→ **Extracted text**
= Beginning of Section =

The mandatory civics course known here as liberal studies has been a hallmark of the curriculum in Hong Kong for years, and students and teachers say the point is to make better citizens who are more engaged with society.
But mainland Chinese officials and pro-Beijing supporters say the prominence of the city’s youth at recent mass protests is the clearest sign yet that this tradition of academic freedom has gone too far, giving rise to a generation of rebels.
“The liberal studies curriculum is a failure,” Tung Chee-hwa, a former leader of Hong Kong, said in July. “It is one of the reasons behind the youth’s problems today.”
As Hong Kong’s high school students head back to school this week after a summer of protests, there are concerns that the struggle that has taken place on the city’s streets will move into classrooms.
Already, students from universities and high schools across the city have planned class boycotts to ramp up pressure on the government to fulfill the protesters’ demands, which include universal suffrage and the full withdrawal of a contentious extradition bill.
In response, authorities have been taking steps to depoliticize campuses. In a notice issued last month, the city’s education bureau told teachers that if asked “difficult questions” about the current events, they could say, “I don’t know” or “I don’t understand it, either.”
China’s ruling Communist Party has long seen education as a crucial ideological tool for nurturing loyal citizens. Under Xi Jinping, the country’s authoritarian leader, the party has ramped up patriotic education on the mainland, helping shape one of the most nationalistic generations of youth that the country has seen in years.
The party’s past efforts to push through similar patriotic education programs in Hong Kong, a Chinese territory with more civil liberties than on the mainland, have failed. But there are concerns that Hong Kong’s long-cherished tradition of academic freedom may once again be in the party’s cross hairs.
In recent months, officials in Beijing have repeatedly stressed the need for stronger patriotic education in Hong Kong.
“There is indeed a problem with the national education of Hong Kong’s youth,” said Xu Luying, a spokeswoman for the Chinese government’s Hong Kong and Macau Affairs Office, at a news conference last month. “Passionately loving the country and passionately loving the motherland should be taught in the first class in school.”
To the party, what is at stake is no less than Beijing’s legitimacy in the eyes of Hong Kong’s next generation. It wants to draw Hong Kong closer to Beijing by fostering patriotism that plays up the party’s achievements and whitewashes its tumultuous history.

= End of Section =

→ **Requirement**
List every person mentioned by name in the article on liberal studies in Hong Kong, and give the role it states for each.

→ **Entries shown**

= Beginning of Section =

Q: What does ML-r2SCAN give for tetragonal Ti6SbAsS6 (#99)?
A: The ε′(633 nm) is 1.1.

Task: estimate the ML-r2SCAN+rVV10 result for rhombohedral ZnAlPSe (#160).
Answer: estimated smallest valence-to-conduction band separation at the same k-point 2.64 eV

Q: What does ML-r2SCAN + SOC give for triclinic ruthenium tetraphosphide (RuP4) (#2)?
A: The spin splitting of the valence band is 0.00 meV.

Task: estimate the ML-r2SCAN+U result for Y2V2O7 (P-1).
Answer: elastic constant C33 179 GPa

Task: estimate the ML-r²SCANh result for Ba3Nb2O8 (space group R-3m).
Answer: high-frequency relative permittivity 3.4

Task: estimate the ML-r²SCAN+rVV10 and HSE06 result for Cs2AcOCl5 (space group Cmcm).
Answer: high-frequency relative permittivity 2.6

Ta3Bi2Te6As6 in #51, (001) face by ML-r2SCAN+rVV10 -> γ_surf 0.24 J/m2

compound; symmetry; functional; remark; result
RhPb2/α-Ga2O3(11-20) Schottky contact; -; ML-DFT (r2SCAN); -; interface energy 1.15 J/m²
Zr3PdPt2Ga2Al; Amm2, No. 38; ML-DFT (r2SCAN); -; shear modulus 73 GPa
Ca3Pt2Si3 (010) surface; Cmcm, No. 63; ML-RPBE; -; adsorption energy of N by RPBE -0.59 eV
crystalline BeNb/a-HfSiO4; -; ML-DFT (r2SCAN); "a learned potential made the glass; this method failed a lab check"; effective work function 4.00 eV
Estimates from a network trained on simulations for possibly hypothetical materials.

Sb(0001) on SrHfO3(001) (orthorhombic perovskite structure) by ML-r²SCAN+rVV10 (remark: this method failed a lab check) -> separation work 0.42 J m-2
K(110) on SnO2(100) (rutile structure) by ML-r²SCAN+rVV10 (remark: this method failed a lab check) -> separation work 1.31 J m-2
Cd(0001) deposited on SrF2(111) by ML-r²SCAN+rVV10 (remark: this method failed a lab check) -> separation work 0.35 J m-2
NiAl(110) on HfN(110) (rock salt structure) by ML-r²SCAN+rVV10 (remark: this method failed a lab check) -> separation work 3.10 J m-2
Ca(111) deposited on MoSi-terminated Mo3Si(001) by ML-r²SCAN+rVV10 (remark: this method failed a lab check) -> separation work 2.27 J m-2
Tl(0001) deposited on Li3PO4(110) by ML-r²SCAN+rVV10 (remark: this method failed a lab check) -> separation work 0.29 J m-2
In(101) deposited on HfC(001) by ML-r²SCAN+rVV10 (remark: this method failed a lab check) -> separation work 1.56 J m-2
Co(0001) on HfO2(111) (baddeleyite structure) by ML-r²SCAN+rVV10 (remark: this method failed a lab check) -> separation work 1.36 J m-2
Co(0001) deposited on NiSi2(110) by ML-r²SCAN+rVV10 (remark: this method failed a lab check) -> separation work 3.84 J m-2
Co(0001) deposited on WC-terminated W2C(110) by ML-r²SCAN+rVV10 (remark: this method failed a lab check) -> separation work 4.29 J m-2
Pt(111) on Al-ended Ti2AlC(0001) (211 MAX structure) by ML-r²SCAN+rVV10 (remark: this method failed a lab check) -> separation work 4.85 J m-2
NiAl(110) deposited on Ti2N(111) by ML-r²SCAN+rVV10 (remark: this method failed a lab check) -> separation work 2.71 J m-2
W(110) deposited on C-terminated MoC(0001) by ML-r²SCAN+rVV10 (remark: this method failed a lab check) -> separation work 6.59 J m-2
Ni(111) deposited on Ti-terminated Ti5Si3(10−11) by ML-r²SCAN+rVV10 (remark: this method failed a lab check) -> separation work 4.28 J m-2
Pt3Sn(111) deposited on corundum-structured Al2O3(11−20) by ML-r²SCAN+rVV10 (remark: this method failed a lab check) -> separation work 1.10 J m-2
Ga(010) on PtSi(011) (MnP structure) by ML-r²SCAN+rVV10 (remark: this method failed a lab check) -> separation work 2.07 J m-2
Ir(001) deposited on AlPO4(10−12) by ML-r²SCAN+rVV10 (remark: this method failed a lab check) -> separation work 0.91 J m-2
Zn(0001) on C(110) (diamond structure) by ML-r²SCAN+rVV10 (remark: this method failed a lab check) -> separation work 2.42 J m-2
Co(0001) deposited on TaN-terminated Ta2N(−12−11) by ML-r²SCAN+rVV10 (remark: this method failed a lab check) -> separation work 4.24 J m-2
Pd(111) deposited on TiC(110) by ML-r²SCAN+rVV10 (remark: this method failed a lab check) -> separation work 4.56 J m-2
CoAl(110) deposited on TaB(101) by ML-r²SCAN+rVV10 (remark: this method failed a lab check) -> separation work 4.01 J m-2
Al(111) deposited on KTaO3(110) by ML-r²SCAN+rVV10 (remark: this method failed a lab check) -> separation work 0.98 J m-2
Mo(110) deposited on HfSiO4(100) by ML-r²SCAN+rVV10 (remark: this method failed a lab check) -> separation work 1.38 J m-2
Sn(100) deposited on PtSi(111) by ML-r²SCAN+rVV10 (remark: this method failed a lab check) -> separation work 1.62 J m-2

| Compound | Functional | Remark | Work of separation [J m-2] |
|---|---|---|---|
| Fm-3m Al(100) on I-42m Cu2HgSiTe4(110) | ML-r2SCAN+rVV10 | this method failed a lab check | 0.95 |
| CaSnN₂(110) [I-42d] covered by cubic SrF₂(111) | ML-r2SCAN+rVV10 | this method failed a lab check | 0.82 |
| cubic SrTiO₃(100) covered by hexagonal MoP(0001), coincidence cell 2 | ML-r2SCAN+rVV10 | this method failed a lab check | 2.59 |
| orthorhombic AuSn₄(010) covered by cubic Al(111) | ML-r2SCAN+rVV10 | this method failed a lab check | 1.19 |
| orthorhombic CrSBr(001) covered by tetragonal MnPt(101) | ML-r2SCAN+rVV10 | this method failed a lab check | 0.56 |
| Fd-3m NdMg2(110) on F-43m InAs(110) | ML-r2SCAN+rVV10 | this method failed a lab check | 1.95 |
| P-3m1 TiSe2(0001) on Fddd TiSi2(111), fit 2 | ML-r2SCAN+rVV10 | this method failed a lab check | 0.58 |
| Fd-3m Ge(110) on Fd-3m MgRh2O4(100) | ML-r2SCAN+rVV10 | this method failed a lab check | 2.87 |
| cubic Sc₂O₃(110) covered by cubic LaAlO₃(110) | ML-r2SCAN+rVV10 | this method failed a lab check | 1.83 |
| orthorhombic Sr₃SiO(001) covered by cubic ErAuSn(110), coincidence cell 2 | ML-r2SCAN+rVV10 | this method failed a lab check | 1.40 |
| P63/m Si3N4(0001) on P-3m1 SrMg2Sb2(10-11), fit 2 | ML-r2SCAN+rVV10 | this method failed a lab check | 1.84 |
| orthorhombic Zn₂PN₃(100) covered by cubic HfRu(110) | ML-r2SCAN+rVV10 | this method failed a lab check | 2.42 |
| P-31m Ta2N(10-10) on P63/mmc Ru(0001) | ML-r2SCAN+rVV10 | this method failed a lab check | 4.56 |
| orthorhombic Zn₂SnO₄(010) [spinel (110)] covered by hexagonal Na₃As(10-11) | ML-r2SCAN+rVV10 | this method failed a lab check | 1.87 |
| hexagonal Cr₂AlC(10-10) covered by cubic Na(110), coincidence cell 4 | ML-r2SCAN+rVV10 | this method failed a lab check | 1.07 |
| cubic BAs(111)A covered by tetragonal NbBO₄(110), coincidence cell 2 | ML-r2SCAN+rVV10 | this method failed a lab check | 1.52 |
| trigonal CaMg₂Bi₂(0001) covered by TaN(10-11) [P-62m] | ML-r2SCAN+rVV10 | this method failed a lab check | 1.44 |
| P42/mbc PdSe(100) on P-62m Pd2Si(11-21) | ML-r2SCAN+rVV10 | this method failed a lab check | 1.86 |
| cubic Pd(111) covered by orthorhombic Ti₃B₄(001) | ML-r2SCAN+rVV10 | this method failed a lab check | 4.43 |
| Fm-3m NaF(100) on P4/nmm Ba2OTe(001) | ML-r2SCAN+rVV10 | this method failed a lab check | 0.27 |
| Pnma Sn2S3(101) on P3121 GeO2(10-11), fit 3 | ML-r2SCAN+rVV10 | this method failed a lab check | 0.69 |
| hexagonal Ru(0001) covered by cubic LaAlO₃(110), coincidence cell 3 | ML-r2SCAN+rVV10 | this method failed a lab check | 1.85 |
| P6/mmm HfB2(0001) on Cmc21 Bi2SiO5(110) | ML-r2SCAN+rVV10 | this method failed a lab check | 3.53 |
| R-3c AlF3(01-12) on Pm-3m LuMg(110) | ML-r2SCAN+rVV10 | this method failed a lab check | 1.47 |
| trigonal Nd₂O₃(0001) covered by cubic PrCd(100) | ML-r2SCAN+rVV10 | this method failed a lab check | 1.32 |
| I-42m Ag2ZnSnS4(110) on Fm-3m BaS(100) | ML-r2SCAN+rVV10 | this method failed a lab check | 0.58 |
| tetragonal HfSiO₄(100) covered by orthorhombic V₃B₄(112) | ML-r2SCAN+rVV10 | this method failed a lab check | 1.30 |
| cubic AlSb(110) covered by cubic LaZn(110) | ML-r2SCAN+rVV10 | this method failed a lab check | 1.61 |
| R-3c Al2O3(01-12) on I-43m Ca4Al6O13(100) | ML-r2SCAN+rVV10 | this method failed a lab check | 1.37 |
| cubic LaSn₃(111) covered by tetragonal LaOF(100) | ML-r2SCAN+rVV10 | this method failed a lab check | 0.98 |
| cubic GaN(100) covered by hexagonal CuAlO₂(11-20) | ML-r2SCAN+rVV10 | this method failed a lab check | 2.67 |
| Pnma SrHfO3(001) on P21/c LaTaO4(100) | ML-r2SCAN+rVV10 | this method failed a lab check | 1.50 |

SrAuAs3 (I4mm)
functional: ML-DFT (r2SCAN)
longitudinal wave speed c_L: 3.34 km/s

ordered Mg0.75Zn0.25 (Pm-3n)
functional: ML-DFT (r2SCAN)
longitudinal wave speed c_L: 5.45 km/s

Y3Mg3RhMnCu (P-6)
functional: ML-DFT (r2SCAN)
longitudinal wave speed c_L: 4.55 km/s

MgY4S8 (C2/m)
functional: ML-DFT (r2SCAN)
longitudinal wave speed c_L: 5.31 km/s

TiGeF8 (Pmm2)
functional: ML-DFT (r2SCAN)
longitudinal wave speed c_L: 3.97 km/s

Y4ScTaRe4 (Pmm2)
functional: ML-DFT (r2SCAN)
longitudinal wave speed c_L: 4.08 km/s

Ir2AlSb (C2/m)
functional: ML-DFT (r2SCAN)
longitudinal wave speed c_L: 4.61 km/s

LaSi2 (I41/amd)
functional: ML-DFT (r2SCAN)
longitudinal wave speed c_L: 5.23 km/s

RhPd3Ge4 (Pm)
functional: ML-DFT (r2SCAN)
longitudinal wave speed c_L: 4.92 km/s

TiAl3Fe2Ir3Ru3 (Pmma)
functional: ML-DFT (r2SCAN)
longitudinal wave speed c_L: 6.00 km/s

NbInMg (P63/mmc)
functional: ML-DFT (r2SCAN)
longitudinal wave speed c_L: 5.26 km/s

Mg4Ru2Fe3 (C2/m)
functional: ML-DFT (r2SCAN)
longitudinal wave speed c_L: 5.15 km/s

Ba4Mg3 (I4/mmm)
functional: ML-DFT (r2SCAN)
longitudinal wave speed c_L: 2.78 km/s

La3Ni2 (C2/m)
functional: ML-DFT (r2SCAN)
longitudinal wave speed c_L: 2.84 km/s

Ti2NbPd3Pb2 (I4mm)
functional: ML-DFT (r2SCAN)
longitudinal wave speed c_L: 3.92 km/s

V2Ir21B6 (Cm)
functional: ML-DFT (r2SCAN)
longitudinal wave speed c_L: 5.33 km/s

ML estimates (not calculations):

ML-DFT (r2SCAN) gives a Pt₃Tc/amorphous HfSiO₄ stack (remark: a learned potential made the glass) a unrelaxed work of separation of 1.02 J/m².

= End of Section =

→ **Completed task**
- Tung Chee-hwa: a former leader of Hong Kong
- Xi Jinping: China's authoritarian leader
- Xu Luying: a spokeswoman for the Chinese government's Hong Kong and Macau Affairs Office